She replied (and how!):
While I appreciate the effort to say SOMETHING, to provide SOME response to the many emails i know your offices have received about the reckless lack of overnight security in Bicentennial Park, the "official" response below is, indeed, no response at all. Respectfully, a regurgitation of irrelevant policy is neither helpful nor reassuring. Indeed, the only "misunderstanding" it has clarified is my apparently naive hope that the Commissioner's office would stop ignoring this issue.That is the way to hold bureaucrats responsible: demand specifics and a timeframe for securing the park. And it sure as hell didn't hurt to point to the idiocy of appealing to children's programming by day when the place is open to crimes by night.

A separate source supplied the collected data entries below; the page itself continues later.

# Properties predicted by machine learning for real and hypothetical materials

With ML-r2SCAN, we obtain for the (110) face of cubic MgN3 (Fm-3m) an O adsorption energy (r2SCAN) of 0.8 eV. Calculations on the (110) face of tetragonal AlZr4 (I4/m) with ML-BEEF-vdW, on RPBE's structures yield a ΔE_ads of O* (DFT, BEEF-vdW) of -3.0 eV. Calculations on the (102) face of tetragonal InLaY2 (P4/mmm) with ML-RPBE yield an oxygen adsorption energy calculated with the RPBE functional of -3.3 eV. With an ML model of the study of adsorption in HSE06 (starting from r2SCAN's structures), we obtain for the (010) face of triclinic C9H6O2 (P-1) an energy of hydrogen adsorption with the Heyd–Scuseria–Ernzerhof (HSE06) functional of 0.5 eV. With ML-RPBE, we obtain for the (011) face of orthorhombic AuTiW (Imma) a hydrogen adsorption energy calculated with the RPBE functional of -0.6 eV. With an ML model of the study of adsorption in HSE06+D4 (starting from r2SCAN's structures), we obtain for the (001) face of orthorhombic B4CEr2 (Pbam) an E_ads of NH3 (HSE06+D4) of -1.6 eV. With ML-r2SCAN, we obtain for the (12-1) face of triclinic Al5Te7 (P-1) a H adsorption energy (r2SCAN) of 0.0 eV. Calculations on the (0001) face of hexagonal Pt9ScZn4 (P6_3/mmc) with an ML model of the study of adsorption in HSE06 (starting from r2SCAN's structures) yield a CO adsorption energy (HSE06) of -1.7 eV. With an ML model of the study of adsorption in HSE06 (starting from r2SCAN's structures), we obtain for the (10-10) surface of Y3As2Se (P-3m1) an energy of fluorine adsorption with the Heyd–Scuseria–Ernzerhof (HSE06) functional of -2.9 eV. With ML-RPBE, we obtain for the (11-20) surface of Sr3Al8Ag4 (P-62m) an OH adsorption energy (RPBE) of -1.7 eV. With an ML model of the study of adsorption in HSE06+D4 (starting from r2SCAN's structures), we obtain for the (02-21) face of rhombohedral B6NdSc12 (R-3m) a Cl adsorption energy (HSE06+D4) of -3.6 eV. Calculations on the (110) face of tetragonal CoSb2Ti2 (P422) with ML-r2SCAN yield a C adsorption energy (r2SCAN) of 1.9 eV. With ML-RPBE, we obtain for the (0001) face of rhombohedral C5NbTb2Ti2 (R3m) an oxygen adsorption energy calculated with the RPBE functional of -1.6 eV. With an ML model of the study of adsorption in HSE06 (starting from r2SCAN+rVV10's structures), we obtain for the (102) face of tetragonal Be3Cd3Na3P13Sn6 (I-42m) an energy of sulfur adsorption with the Heyd–Scuseria–Ernzerhof (HSE06) functional of -0.8 eV. With an ML model of the study of adsorption in HSE06+D4 (starting from r2SCAN's structures), we obtain for the (111) face of cubic NiRh2Se4 (Fd-3m) a H adsorption energy (HSE06+D4) of -0.4 eV. Calculations on the (001) face of monoclinic MgN4Pt14SbSc4 (P2_1/m) with ML-RPBE yield a hydrogen adsorption energy calculated with the RPBE functional of -0.4 eV. With ML-r2SCAN, we obtain for the (311) face of tetragonal PdSbTe (P4/mbm) a ΔE_ads(OH) at the r²SCAN level of 0.3 eV. With ML-r2SCAN, we obtain for the (100) face of tetragonal Bi2Ni (I4/mcm) a ΔE_ads(COOH) at the r²SCAN level of -0.5 eV. Calculations on the (110) surface of Sc3Ga4Cu4Pd (Immm) with an ML model of the study of adsorption in HSE06 (starting from r2SCAN's structures) yield an energy of hydrogen adsorption with the Heyd–Scuseria–Ernzerhof (HSE06) functional of -0.6 eV. With ML-RPBE, we obtain for the (331) face of cubic Ru3Se4 (Fd-3m) a CO adsorption energy (RPBE) of -1.6 eV. With ML-BEEF-vdW, on RPBE's structures, we obtain for the (001) face of monoclinic Au5B3Mn4 (Cm) an adsorption energy ΔE_ads of OOH calculated with the BEEF-vdW functional of 4.0 eV. Calculations on the (201) face of tetragonal MoTiZr (P4/nmm) with an ML model of the study of adsorption in HSE06 (starting from r2SCAN's structures) yield a CO adsorption energy (HSE06) of -3.4 eV. Calculations on the (11-20) face of hexagonal Ce2Hf3Sb2 (P-6m2) with an ML model of the study of adsorption in HSE06 (starting from r2SCAN's structures) yield an energy of oxygen adsorption with the Heyd–Scuseria–Ernzerhof (HSE06) functional of -3.4 eV. With ML-RPBE, we obtain for the (111) face of orthorhombic GdHoPd4 (Pmmm) a CH3 adsorption energy (RPBE) of 0.7 eV. Calculations on the (001) face of monoclinic Cs3FSb (C2/m) with an ML model of the study of adsorption in HSE06 (starting from r2SCAN+rVV10's structures) yield a CO adsorption energy (HSE06) of -0.2 eV. With ML-RPBE, we obtain for the (100) face of monoclinic AgBa3ClO6Te (P2_1/m) a carbon adsorption energy calculated with the RPBE functional of 4.5 eV. Calculations on the (001) face of orthorhombic GaRu3Te8 (Immm) with ML-RPBE yield a hydrogen adsorption energy calculated with the RPBE functional of -0.1 eV. With an ML model of the study of adsorption in HSE06 (starting from r2SCAN+rVV10's structures), we obtain for the (12-30) surface of Mn3Te4 (P63/m) an energy of sulfur adsorption with the Heyd–Scuseria–Ernzerhof (HSE06) functional of 0.0 eV. Calculations on the (104) face of tetragonal Au2Cu5Pd (I4/mmm) with ML-r2SCAN yield a ΔE_ads(CO) at the r²SCAN level of -1.3 eV. With ML-r2SCAN, we obtain for the (0001) face of trigonal C32HgSi32 (P-3m1) a S adsorption energy (r2SCAN) of -0.7 eV. With ML-RPBE, we obtain for the (210) face of orthorhombic Ca3GaSb3 (Pnma) a hydrogen adsorption energy calculated with the RPBE functional of 0.4 eV. Calculations on the (111) face of monoclinic AgHC2O2 (P2_1/c) with ML-RPBE yield a hydrogen adsorption energy calculated with the RPBE functional of 0.3 eV.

{"compound": "I-42m Cu2CdGeSe4(001) on Cmcm Sr3Sn2O7(100)", "method": "ML-r2SCAN+rVV10 with HSE06 band edges", "valence band step from the substrate to the film [eV]": 1.70}
{"compound": "R-3m RbDyO2 (10-11)/F-43m ZrCoBi (100) heterointerface, fit 3", "method": "ML-r2SCAN+rVV10 with HSE06 band edges", "remark": "4f levels left out", "valence band step from the substrate to the film [eV]": -3.22}
{"compound": "R-3m NaTmS2 (10-14)/Pmn21 AgCd2GaS4 (100) heterointerface", "method": "ML-r2SCAN+rVV10 with HSE06 band edges", "remark": "4f levels left out", "valence band step from the substrate to the film [eV]": -0.35}
{"compound": "I4/mmm Ba2ZrS4 (001)/P-4m2 AlGaAs2 (100) [zincblende (110)] heterointerface, fit 3", "method": "ML-r2SCAN+rVV10 with HSE06 band edges", "valence band step from the substrate to the film [eV]": -1.41}
{"compound": "F-43m CdS (110)/Fm-3m MgSe (100) heterointerface", "method": "ML-r2SCAN+rVV10 with HSE06 band edges", "valence band step from the substrate to the film [eV]": -0.50}
{"compound": "Pnma Ca2Sn (100)/I-42d ZnGeP2 (100) heterointerface", "method": "ML-r2SCAN+rVV10 with HSE06 band edges", "valence band step from the substrate to the film [eV]": 0.77}
{"compound": "P63mc BeO (10-10)/Fm-3m NaF (100) heterointerface", "method": "ML-r2SCAN+rVV10 with HSE06 band edges", "valence band step from the substrate to the film [eV]": 2.17}
{"compound": "Fm-3m SnTe (110)/Pnnm FeAs2 (010) heterointerface", "method": "ML-r2SCAN+rVV10 with HSE06 band edges", "valence band step from the substrate to the film [eV]": 1.02}
{"compound": "Fm-3m SnTe (100)/P21/m HfSe3 (001) heterointerface", "method": "ML-r2SCAN+rVV10 with HSE06 band edges", "valence band step from the substrate to the film [eV]": 0.90}
{"compound": "Fd-3m ZnGa2O4 (110)/P42/nmc HfO2 (100) heterointerface", "method": "ML-r2SCAN+rVV10 with HSE06 band edges", "valence band step from the substrate to the film [eV]": -0.24}
{"compound": "R-3m CsICl2(01-12) on I-42d CuAlTe2(103)", "method": "ML-r2SCAN+rVV10 with HSE06 band edges", "valence band step from the substrate to the film [eV]": -1.41}
{"compound": "Fm-3m CdF2(110) on P42/mnm TiO2(101)", "method": "ML-r2SCAN+rVV10 with HSE06 band edges", "valence band step from the substrate to the film [eV]": -2.85}
{"compound": "P-3m1 ZrS2 (0001)/Cc Cu2GeS3 (010) heterointerface", "method": "ML-r2SCAN+rVV10 with HSE06 band edges", "valence band step from the substrate to the film [eV]": -0.85}
{"compound": "6H SiC (10-10)/Immm Na2PtO2 (001) heterointerface", "method": "ML-r2SCAN+rVV10 with HSE06 band edges", "valence band step from the substrate to the film [eV]": 0.43}
{"compound": "R3m InSe (0001)/R3m GeTe (11-20) heterointerface", "method": "ML-r2SCAN+rVV10 with HSE06 band edges", "valence band step from the substrate to the film [eV]": -0.87}
{"compound": "Pmc21 AlInN2 (010) [wurtzite (10-10)]/P3121 GeO2 (10-11) heterointerface", "method": "ML-r2SCAN+rVV10 with HSE06 band edges", "valence band step from the substrate to the film [eV]": 2.50}
{"compound": "Fm-3m CaS(100) on R-3 ScCl3(0001)", "method": "ML-r2SCAN+rVV10 with HSE06 band edges", "valence band step from the substrate to the film [eV]": 3.61}
{"compound": "F-43m InP (110)/P-4m2 InGaP2 (100) [zincblende (110)] heterointerface", "method": "ML-r2SCAN+rVV10 with HSE06 band edges", "valence band step from the substrate to the film [eV]": -0.12}
{"compound": "I-42d ZnSiAs2 (110)/P63mc InN (10-10) heterointerface", "method": "ML-r2SCAN+rVV10 with HSE06 band edges", "valence band step from the substrate to the film [eV]": 0.91}
{"compound": "I-42m Cu2CdGeTe4 (001)/Pnma CaSc2O4 (100) heterointerface", "method": "ML-r2SCAN+rVV10 with HSE06 band edges", "valence band step from the substrate to the film [eV]": 1.92}
{"compound": "P42/mnm MgF2 (100)/P-3m1 BaMg2Sb2 (0001) heterointerface", "method": "ML-r2SCAN+rVV10 with HSE06 band edges", "valence band step from the substrate to the film [eV]": -6.87}
{"compound": "P-3m1 Ba5Ta4O15 (0001)/R-3 BaSnF6 (10-10) heterointerface", "method": "ML-r2SCAN+rVV10 with HSE06 band edges", "valence band step from the substrate to the film [eV]": 4.76}
{"compound": "Ia-3 Lu2O3(110) on P4/nmm BiOF(001)", "method": "ML-r2SCAN+rVV10 with HSE06 band edges", "valence band step from the substrate to the film [eV]": 0.82}
{"compound": "Pnma GeS(001) on Fm-3m Li2S(110)", "method": "ML-r2SCAN+rVV10 with HSE06 band edges", "valence band step from the substrate to the film [eV]": 1.28}
{"compound": "F-43m ZnSe (110)/Pnnm RuSb2 (010) heterointerface", "method": "ML-r2SCAN+rVV10 with HSE06 band edges", "valence band step from the substrate to the film [eV]": -0.69}
{"compound": "Fm-3m BaO (100)/Pmc21 ScAlN2 (110) [wurtzite (10-10)] heterointerface", "method": "ML-r2SCAN+rVV10 with HSE06 band edges", "valence band step from the substrate to the film [eV]": -0.87}
{"compound": "P-62m SrP(10-10) on Pnma LaYO3(100)", "method": "ML-r2SCAN+rVV10 with HSE06 band edges", "valence band step from the substrate to the film [eV]": 3.16}
{"compound": "R-3m RbSmS2(0001) on R-3m Bi2Te3(0001)", "method": "ML-r2SCAN+rVV10 with HSE06 band edges", "remark": "4f levels left out", "valence band step from the substrate to the film [eV]": 0.83}
{"compound": "R-3m MgB9N (0001)/R-3 Ba2BiSbO6 (11-20) heterointerface", "method": "ML-r2SCAN+rVV10 with HSE06 band edges", "valence band step from the substrate to the film [eV]": 0.75}
{"compound": "F-43m BP (100)/P41212 TeO2 (100) heterointerface", "method": "ML-r2SCAN+rVV10 with HSE06 band edges", "valence band step from the substrate to the film [eV]": 1.75}
{"compound": "P2/c NiWO4(010) on P-4m2 InGaP2(100) [zincblende (110)]", "method": "ML-r2SCAN+rVV10 with HSE06 band edges", "valence band step from the substrate to the film [eV]": -2.25}
{"compound": "R3m InSe (0001)/P4/ncc Sr3SiO5 (101) heterointerface", "method": "ML-r2SCAN+rVV10 with HSE06 band edges", "valence band step from the substrate to the film [eV]": 0.71}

Point by point, the response below indicates a resistance to assume responsibility for OVERNIGHT security in the park. No one is arguing that there is insufficient security there during the day. But the two-hour long, unobserved rape of a local resident did not occur during the day. It didn't occur during an educational program for children. It didn't occur on a well-lit path. It occurred OVERNIGHT in a part of the park that could not be seen by drive-by officers. None of the clarifications offered in the response address that.
I am grateful that the agency is "exploring possibilities" and willing to "entertain the idea" of citizen-run security. I hope any of the agencies involved in protecting Nashville's citizens will offer more specifics and a precise timeframe for when the response will include some action. Back to basics: Who will do what when to make sure that the park is safe overnight?